### Takeaway: why the neural net perspective limits us

I hope you are convinced that reasoning about the variational autoencoder is less ambiguous and less confusing from the perspective of variational inference in probability models. In neural net language, the variational autoencoder refers to an encoder, a decoder, and a loss function. In probability model terms, the variational autoencoder refers to approximate inference in a latent Gaussian model, where the approximate posterior and model likelihood are parametrized by neural nets (the inference and generative networks). The sentence describing the variational autoencoder in neural net terms is unclear: What is the encoder? What does the decoder mean? What is the loss function? Each term requires further explanation.
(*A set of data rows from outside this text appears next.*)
DFT results

At the a search for hops corrected in HSE06 (with a learned potential, which alone relaxed some or all structures) level, MgTa2O6 (space group P42/mnm) shows a HSE06-calculated migration energy E$_m$ for 3D diffusion of H_i of 0.969 eV.

According to a search for hops corrected in HSE06 (with a learned potential, which alone relaxed some or all structures), wolframite-type TaScO$_4$ has a HSE06-calculated migration energy E$_m$ for 3D diffusion of H_i of 1.173 eV.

DFT results

clean Ge(001) 2×1, reaction H2O(g) → OH* + H* (dissociative adsorption) at the two atoms of one dimer (bare Ge and bare Ge), slab model with a 2.56 nm² lateral cell / transition-state theory on rev-vdW-DF2//r2SCAN+rVV10 (remark: r2SCAN+rVV10 missed its lab check on barriers) / log10 of the rate of crossing the barrier in s⁻¹ (from the gas at 1 Torr, per free site, 300 °C): -0.5 / log10 of the rate of crossing the barrier in s⁻¹ (from the gas at 1 Torr, per free site, 400 °C): -0.1 / log10 of the rate of crossing the barrier in s⁻¹ (from the gas at 1 Torr, per free site, 500 °C): 0.2 / log10 of the rate constant of crossing the barrier in s⁻¹ (from the adsorbed state, 300 °C): 6.0 / log10 of the rate constant of crossing the barrier in s⁻¹ (from the adsorbed state, 400 °C): 6.9 / log10 of the rate constant of crossing the barrier in s⁻¹ (from the adsorbed state, 500 °C): 7.6
unpassivated Si(100) surface, p(2×2) reconstruction with buckled dimers, etch step CHF3(g) → CHF2 (on 1 Si) + F (on 1 Si) (CHF3 breaking its C-F bond), periodic surface cell, 1.18 nm² in area / transition-state theory on HSE06-D3(BJ)//r2SCAN+rVV10 (remark: not checked against measurements) / log10 of the rate of crossing the barrier in s⁻¹ (from the gas at 1 Torr, per free site, 25 °C): -7.2 / log10 of the rate of crossing the barrier in s⁻¹ (from the gas at 1 Torr, per free site, 250 °C): -3.3 / log10 of the rate of crossing the barrier in s⁻¹ (from the gas at 1 Torr, per free site, 600 °C): -1.0 / log10 of the rate constant of crossing the barrier in s⁻¹ (from the adsorbed state, 25 °C): -0.5 / log10 of the rate constant of crossing the barrier in s⁻¹ (from the adsorbed state, 250 °C): 4.7 / log10 of the rate constant of crossing the barrier in s⁻¹ (from the adsorbed state, 600 °C): 7.5
otherwise H-covered 4H-SiC(0001) with bilayer steps, reaction H(g) + F* → HF(g) (abstraction by a radical) at a surface C atom at a step's edge, a neighbouring C bears H, 2.62 nm² cell / transition-state theory on ωB97M-V//r2SCAN+rVV10 with a CCSD(T) cluster correction (remark: r2SCAN+rVV10 missed its lab check on barriers; a barrierless path may exist) / log10 of the rate of crossing the barrier in s⁻¹ (from the gas at 1 Torr, per free site, 1100 °C): 2.6 / log10 of the rate of crossing the barrier in s⁻¹ (from the gas at 1 Torr, per free site, 1350 °C): 3.1 / log10 of the rate of crossing the barrier in s⁻¹ (from the gas at 1 Torr, per free site, 1600 °C): 3.5
H-terminated Si0.5Ge0.5(001)-(2×1) at the in-plane lattice parameter of Si (−2.0% strain), reaction SiH4(g) + H* → SiH3* + H2(g) (exchange with a surface group; the molecule's Si atom gives one of its own H atoms to the leaving group, and takes the surface's) at a surface Si atom, slab model with a 2.36 nm² lateral cell / transition-state theory on RPBE//r2SCAN+rVV10 (remark: not checked against measurements; one random arrangement of the alloy) / log10 of the rate of crossing the barrier in s⁻¹ (from the gas at 1 Torr, per free site, 400 °C): -12.5 / log10 of the rate of crossing the barrier in s⁻¹ (from the gas at 1 Torr, per free site, 600 °C): -8.3 / log10 of the rate of crossing the barrier in s⁻¹ (from the gas at 1 Torr, per free site, 800 °C): -5.6 / log10 of the rate of crossing the barrier in s⁻¹ (from the gas at 1 Torr, per free site, 1000 °C): -3.7
amorphous SiO2 surface with an OH density of 4.1 nm⁻², etch step (*O)2SiF(OH) + HCl(g) → (*O)2SiClF + H2O(g) (HCl replacing OH), Si site, starting bonds (Å): F 1.59, O 1.59, O 1.61, O 1.63, cell 1.45 nm² / transition-state theory on r2SCAN+rVV10 (remark: this method missed its lab check on barriers; one patch of a glass that a learned potential made; one site of one small amorphous model; the reference surface relaxed to a lower form; the surface is metastable, as it has a lower form) / log10 of the rate of crossing the barrier in s⁻¹ (from the gas at 1 Torr, per free site, 25 °C): -6.0 / log10 of the rate of crossing the barrier in s⁻¹ (from the gas at 1 Torr, per free site, 250 °C): -2.6 / log10 of the rate of crossing the barrier in s⁻¹ (from the gas at 1 Torr, per free site, 600 °C): -0.7 / log10 of the rate constant of crossing the barrier in s⁻¹ (from the adsorbed state, 25 °C): -1.5 / log10 of the rate constant of crossing the barrier in s⁻¹ (from the adsorbed state, 250 °C): 4.0 / log10 of the rate constant of crossing the barrier in s⁻¹ (from the adsorbed state, 600 °C): 6.9
hydroxylated α-Al2O3(0001), with 15.3 bridging OH per nm², reaction O-H* + InMe3 → O-InMe2* + CH4 (first ligand exchange), 1.37 nm² cell / transition-state theory on HSE06-D3(BJ)//r2SCAN+rVV10 (remark: r2SCAN+rVV10 missed its lab check on barriers) / log10 of the rate of crossing the barrier in s⁻¹ (from the gas at 1 Torr, per free site, 200 °C): 2.1 / log10 of the rate of crossing the barrier in s⁻¹ (from the gas at 1 Torr, per free site, 300 °C): 1.6 / log10 of the rate of crossing the barrier in s⁻¹ (from the gas at 1 Torr, per free site, 400 °C): 1.2 / log10 of the rate constant of crossing the barrier in s⁻¹ (from the adsorbed state, 100 °C): -0.4 / log10 of the rate constant of crossing the barrier in s⁻¹ (from the adsorbed state, 200 °C): 2.4 / log10 of the rate constant of crossing the barrier in s⁻¹ (from the adsorbed state, 300 °C): 4.3
Cl-covered Si0.75Ge0.25(001)-2×1, strained to the lattice of Si (−1.0%), reaction SiCl2(g) + Cl* → SiCl3* (insertion in a surface bond) at a surface Si atom, 2.36 nm² cell / transition-state theory on ωB97M-V//r2SCAN+rVV10 (remark: not checked against measurements; one random arrangement of the alloy) / log10 of the rate of crossing the barrier in s⁻¹ (from the gas at 1 Torr, per free site, 400 °C): -0.9 / log10 of the rate of crossing the barrier in s⁻¹ (from the gas at 1 Torr, per free site, 600 °C): -0.4 / log10 of the rate of crossing the barrier in s⁻¹ (from the gas at 1 Torr, per free site, 800 °C): 0.0 / log10 of the rate of crossing the barrier in s⁻¹ (from the gas at 1 Torr, per free site, 1000 °C): 0.3 / log10 of the rate constant of crossing the barrier in s⁻¹ (from the adsorbed state, 400 °C): 7.8 / log10 of the rate constant of crossing the barrier in s⁻¹ (from the adsorbed state, 600 °C): 8.6
amorphous HfOF2, ligand transfer F* + AlCl(CH3)2 → CH3* + AlFCl(CH3), which hands CH3 to a top Hf atom (originally bonded to 6 F), 1.39 nm² cell / transition-state theory on rev-vdW-DF2//r2SCAN+rVV10 (remark: r2SCAN+rVV10 missed its lab check on barriers; a higher saddle may lie on the way; a lower path may exist; one site of one small amorphous model; the barrier may be largely the molecule's release from another site; the products lie above the transition state) / log10 of the rate of crossing the barrier in s⁻¹ (from the gas at 1 Torr, per free site, 350 °C): 1.3 / log10 of the rate constant of crossing the barrier in s⁻¹ (from the adsorbed state, 150 °C): -3.0 / log10 of the rate constant of crossing the barrier in s⁻¹ (from the adsorbed state, 250 °C): -0.2 / log10 of the rate constant of crossing the barrier in s⁻¹ (from the adsorbed state, 350 °C): 1.7
clean monoclinic HfO2(001) surface, etch step CH3F(g) → CH3 (on 1 O) + F (on 2 Hf) (CH3F breaking its C-F bond), periodic surface cell, 1.06 nm² in area / transition-state theory on rev-vdW-DF2//r2SCAN+rVV10 (remark: not checked against measurements; the surface is metastable, as it has a lower form) / log10 of the rate of crossing the barrier in s⁻¹ (from the gas at 1 Torr, per free site, 250 °C): -2.5 / log10 of the rate of crossing the barrier in s⁻¹ (from the gas at 1 Torr, per free site, 600 °C): -0.6 / log10 of the rate constant of crossing the barrier in s⁻¹ (from the adsorbed state, 25 °C): -6.0 / log10 of the rate constant of crossing the barrier in s⁻¹ (from the adsorbed state, 250 °C): 1.9 / log10 of the rate constant of crossing the barrier in s⁻¹ (from the adsorbed state, 600 °C): 6.1
LaF3(0001), ligand transfer F* + SiCl4 → Cl* + SiFCl3, which hands Cl to a top La atom (originally bonded to 9 F), periodic surface cell, 1.33 nm² in area / transition-state theory on RPBE//r2SCAN+rVV10 (remark: r2SCAN+rVV10 missed its lab check on barriers; other bonds change too; this method's largest rise lies between other states) / log10 of the rate of crossing the barrier in s⁻¹ (from the gas at 1 Torr, per free site, 150 °C): -11.5 / log10 of the rate of crossing the barrier in s⁻¹ (from the gas at 1 Torr, per free site, 250 °C): -9.1 / log10 of the rate of crossing the barrier in s⁻¹ (from the gas at 1 Torr, per free site, 350 °C): -7.4
clean Si(001)-2×1, with one P atom just under the site, reaction SiH2Cl2(g) → SiHCl2* + H* (dissociative adsorption) at the two atoms of one dimer (bare Si and bare Si), 2.36 nm² cell / transition-state theory on HSE06-D3(BJ)//r2SCAN+rVV10 (remark: r2SCAN+rVV10 missed its lab check on barriers; its electronic state is in doubt) / log10 of the rate of crossing the barrier in s⁻¹ (from the gas at 1 Torr, per free site, 400 °C): 3.5 / log10 of the rate of crossing the barrier in s⁻¹ (from the gas at 1 Torr, per free site, 600 °C): 3.0 / log10 of the rate of crossing the barrier in s⁻¹ (from the gas at 1 Torr, per free site, 800 °C): 2.7 / log10 of the rate of crossing the barrier in s⁻¹ (from the gas at 1 Torr, per free site, 1000 °C): 2.6 / log10 of the rate constant of crossing the barrier in s⁻¹ (from the adsorbed state, 400 °C): 10.5 / log10 of the rate constant of crossing the barrier in s⁻¹ (from the adsorbed state, 600 °C): 10.9
pristine GaN(10-10), etch step CH3F(g) → CH3 (on 1 N) + F (on 1 Ga) (CH3F breaking its C-F bond), simulation box with 0.99 nm² in-plane area / transition-state theory on RPBE//r2SCAN+rVV10 (remark: not checked against measurements) / log10 of the rate of crossing the barrier in s⁻¹ (from the gas at 1 Torr, per free site, 25 °C): -16.5 / log10 of the rate of crossing the barrier in s⁻¹ (from the gas at 1 Torr, per free site, 250 °C): -8.3 / log10 of the rate of crossing the barrier in s⁻¹ (from the gas at 1 Torr, per free site, 600 °C): -3.6
β-Si3N4(0001) with 6.0 NH2 and 6.0 NH per nm², etch step (*N)2(*NH)SiF + HF(g) → (*N)2SiF2···*NH2 (HF adding across the Si-N back bond (to *NH); biaxially strained by -2%), 1.44 nm² cell / transition-state theory on HSE06-D3(BJ)//r2SCAN+rVV10 (remark: r2SCAN+rVV10 missed its lab check on barriers; a lower path may exist) / log10 of the rate of crossing the barrier in s⁻¹ (from the gas at 1 Torr, per free site, 25 °C): -13.2 / log10 of the rate of crossing the barrier in s⁻¹ (from the gas at 1 Torr, per free site, 250 °C): -6.5 / log10 of the rate of crossing the barrier in s⁻¹ (from the gas at 1 Torr, per free site, 600 °C): -3.0 / log10 of the rate constant of crossing the barrier in s⁻¹ (from the adsorbed state, 25 °C): -10.7 / log10 of the rate constant of crossing the barrier in s⁻¹ (from the adsorbed state, 250 °C): -1.1 / log10 of the rate constant of crossing the barrier in s⁻¹ (from the adsorbed state, 600 °C): 3.9
AlN(10-10) surface with one terminal Al-F bond per top-layer Al and one terminal N-H bond per top-layer N, etch step *AlF + *NH + HCl(g) → *AlF-Cl + *NH-H (HCl splitting its H-Cl bond over AlF and NH), simulation box with 0.93 nm² in-plane area / transition-state theory on RPBE//r2SCAN+rVV10 (remark: not checked against measurements) / log10 of the rate of crossing the barrier in s⁻¹ (from the gas at 1 Torr, per free site, 25 °C): -40.5 / log10 of the rate of crossing the barrier in s⁻¹ (from the gas at 1 Torr, per free site, 250 °C): -22.2 / log10 of the rate of crossing the barrier in s⁻¹ (from the gas at 1 Torr, per free site, 600 °C): -12.5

In contrast, the probability model language gives us an objective function (the ELBO) for free, and we can simply state that we parametrize the approximate posterior and model with neural nets.

Here are more reasons why we should favor the probability model perspective on variational autoencoders:

* *Separating model and inference*: Shakir [makes this point well](http://blog.shakirm.com/2015/03/a-statistical-view-of-deep-learning-ii-auto-encoders-and-free-energy/). Rather than being limited to an 'encoder' in neural net terms, we can think of the probability model at hand, $$ p(x, z) $$ separately from the approximate inference scheme. This lets us choose from a variety of methods, rather than thinking only in terms of amortized inference using a neural net. It is our choice whether to explore other (perhaps better) methods such as mean-field variational inference or MCMC/HMC/Langevin dynamics to learn the parameters of the model.
* *Composability*: the moment we add a second layer of latent variables to our model that depend on the first layer, the encoder/decoder framework breaks down. How should we parametrize the inference network? Can we still do amortized inference? The framework of probability models can help us use build more complex models from basic building blocks, and gives us clear frameworks for how to do inference. Thinking in terms of encoders is dangerous for top-down inference, as it is unclear how to parametrize the encoder for any more than one layer of latent variables.
* *Regularization is free*: in neural net terms, we discussed 'regularizer' term in the loss function (the KL divergence between the approximate posterior and prior). This comes out of the blue if one is not familiar with variational inference. But in probability model language, it is simply and alternate form of the ELBO, and we can immediately think about alternative priors that may be more appropriate for the data we wish to model.